Addictions manifest themselves in so many ways besides drugs, alcohol, sex, relationships, etc., what about our work? Or, a project? Our phones? Activities, hobbies, and sports? A busy schedule appears important when instead it is just temporarily numbing the pain that silence brings, becoming no different than drugs and alcohol. We hide and find guilt in more ways than we care to admit, and the truth is we all have our own well that we visit in the heat of the day. We just change up the route. However, just like Jesus did with the Samaritan woman, he will go out of his way, taking the longer route to meet you right where you are and remind you of his need to use your story, to have you speak life with it and that he loves you.
Sometimes we need to be stripped of all the things that do not hold value and are no longer serving or benefiting us. If you ask me, God has done exactly that for us right here at this moment. He has leveled the playing field by redirecting our hearts and setting our eyes on him. When we are focusing on God, we don’t see others’ failures or our own because we are soaked in his word full of hope, promise, and love.
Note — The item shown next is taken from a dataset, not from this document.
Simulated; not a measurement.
{"formula": "ScTaO4", "space_group": "Pnc2", "property": "point defect", "of": {"defect": "W on Ta's site"}, "method": {"name": "HSE06 supercell at one k-point, with the atoms held where r²SCAN left them after a search in PBEsol, and corrected for its size", "program": "VASP 6.6.1, with our DFT code for the band gap and the permittivities, and pydefect 0.10.1 for the correction"}, "notes": ["Charges from +1 to −3 were calculated, in a supercell of 96 atoms whose images lie 11.1 Å apart. There, at one mean-value k-point, away from Γ, VASP relaxed 21 defect structures with PBEsol, and then, with r²SCAN, the best at each charge that the defect held. A relaxation stops, often at its first step in the second functional, once it is predicted to gain under 4 meV more in the first or 8 meV in the second, and that gain is counted. One that runs out of steps may have up to 50 meV left. The size correction (after Kumagai and Oba) uses a static permittivity of 21 to 27 by axis.", "Where W has a partly filled d or f shell, its levels are less sure, since its structures and spins come from semilocal functionals, and a hybrid too can misplace such a shell.", "Each charge's spin was chosen at a k-point that splits degenerate levels, and in PBEsol unless another came close there, so a higher one may be the true one. Only the nearest neighbours are listed, so longer bonds may be left out.", "In such a compound of Ta, HSE06's gap may be too wide as well as too narrow, and the levels' depths err with it.", "Spin–orbit coupling is left out, though it is strong in the 5d shell of W, so any level or spin that involves that shell is less sure.", "The remaining notes are on the crystal's structure and ground state.", "In a wide-gap oxide of Ti, V, Nb, Ta, Mo or W, the gap in r²SCAN is typically 0 to 15% below the measured edge of absorption, by our tests."], "caution": "Some of these results are doubtful; see the notes after them.", "structure": {"cell": {"a": 5.141, "b": 4.781, "c": 5.686}, "sites": [["Sc", "2a", 0, 0, 0], ["Ta", "2b", 0.5, 0, 0.354], ["O", "4c", 0.1862, 0.212, 0.2857], ["O", "4c", 0.342, 0.738, 0.5638]], "relaxed_in": "r²SCAN", "starting_structure": "a calculated one from the Alexandria database"}, "values": {"host_band_gap_eV": 5.24, "stable_charges": [1, 0, -1, -2], "transition_levels": [{"charges": "+1/0", "above_valence_band_eV": 3.56, "below_conduction_band_eV": 1.68}, {"charges": "0/-1", "above_valence_band_eV": 4.37, "below_conduction_band_eV": 0.87}, {"charges": "-1/-2", "above_valence_band_eV": 4.84, "below_conduction_band_eV": 0.4}]}, "ground_state": {"method": "r²SCAN", "program": "our DFT code", "energy_above_hull_meV_per_atom": 17, "magnetic_order": "none"}, "notes_on_the_results": {"notes": ["VASP then ran HSE06 on five of the defect's structures and on the perfect cell, with the atoms held. Those are the states that were stable in r²SCAN or might become so, with any other spin that lay lowest in PBEsol but that neither of the two could hold, and the hybrid hasn't tested any other charge. The valence-band top is the perfect cell's highest level, moved by r²SCAN's step from its k-point to the true top, and the gap of 5.2 eV is HSE06's by our DFT code. These values leave out spin–orbit coupling, which narrows the ground state's gap by 0.02 eV.", "As the Fermi level rises through the gap, the defect's charge goes from +1 to 0, then −1, then −2. (+1/0) lies 3.56 eV above the valence-band top and 1.68 eV below the conduction-band bottom. (0/−1) lies 4.37 eV above the valence-band top and 0.87 eV below the conduction-band bottom. (−1/−2) lies 4.84 eV above the valence-band top and 0.40 eV below the conduction-band bottom.", "Counting from the valence-band top, the study from r²SCAN's energies, in the same gap, has (+1/0) at 3.72 eV; (0/−1) at 4.42 eV; (−1/−2) at 4.77 eV.", "At a charge of +1, it has 6 O at 1.83 to 2.12 Å, where Ta had 6 O at 1.91 to 2.16 Å. At a charge of 0, with one unpaired electron and 82% of the atoms' spin on one W, it has 6 O at 1.88 to 2.12 Å, where Ta had 6 O at 1.91 to 2.16 Å. At a charge of −1, with two unpaired electrons and 86% of the atoms' spin on one W, it has 6 O at 1.97 to 2.12 Å, where Ta had 6 O at 1.91 to 2.16 Å. At a charge of −2, with three unpaired electrons and 82% of the atoms' spin on one W, it has 6 O at 2.05 to 2.09 Å, where Ta had 6 O at 1.91 to 2.16 Å.", "In HSE06 some of the charge is in a band at a charge of −3, so that state is left out.", "At a charge of −2, HSE06 leaves a force of 0.8 eV/Å, net of any in the perfect cell, on an atom, so that state might gain up to some tenths of an eV by relaxing.", "The remaining notes are on the crystal's structure and ground state.", "The crystal lies 17 meV per atom above another structure of this formula, one from the Materials Project in space group P2/c."], "on_the_method": {"known_error": "Twenty donors' levels were 0.13 eV from measured ones on average, but the eight deeper than 0.1 eV were 0.3 off and the worst 1.2."}}, "run_times": {"this_property": ["Our DFT code, r²SCAN single point (12 atoms, 72 k-points): 10 s on 4 vCPUs (AMD EPYC).", "Our DFT code, HSE06 single point with band energies (12 atoms, 36 k-points, bands at 1 k-point): 24 s on 16 vCPUs (AMD EPYC).", "Our DFT code, r²SCAN single point with band energies (12 atoms, 128 k-points, bands at 4 k-points): 13 s on 4 vCPUs (AMD EPYC).", "Our DFT code, r²SCAN DFPT Γ-point phonons, permittivity and Born charges with their ground state (12 atoms, 72 k-points, further k-points of its own for the field's response): 25 s on 16 vCPUs (AMD EPYC).", "pydefect, finite-size charge corrections, 28 runs: 2 to 4 s each on 4 vCPUs, summing to 78 s.", "Its runs, timed or not, include those on the perfect crystal, and the semilocal search for the defect's structures."]}}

When we have nothing distracting us our focus is on the people and things we regularly take for granted and we no longer feel the need to hide away in shame or escape the guilt we can’t seem to shake. We realize that our trip to the well in the heat of the day is no longer healthy, it is a hindrance meant to distract us from our calling and purpose. We all have regrets, and pain and have at one time or another struggled with the weight of guilt and shame. We’re only made different by being obedient to the one who calls us to love one another and ourselves. Shame is not a characteristic of who you are, it’s a spiritual attack to keep you from who you are meant to be.
I want to be like the Samaritan woman. I want to drop my water buckets, run into town and tell the world about the man who went out of his way, in the heat of the day, meeting me at my lowest and choosing me intentionally. A man who knew my whole story, and chose to cover me in compassion and grace. We deserve to be alive and known for our transformation instead of our sin, for what we did AFTER, and for who we BECAME. You deserve that too. So, go ahead and drop your buckets, cancel the well visits, and find some shade and a few good people who love you first for all you are and all you are not. Allow God to use your story, to use your heart, and shed a light to others around you that shame doesn’t live here anymore.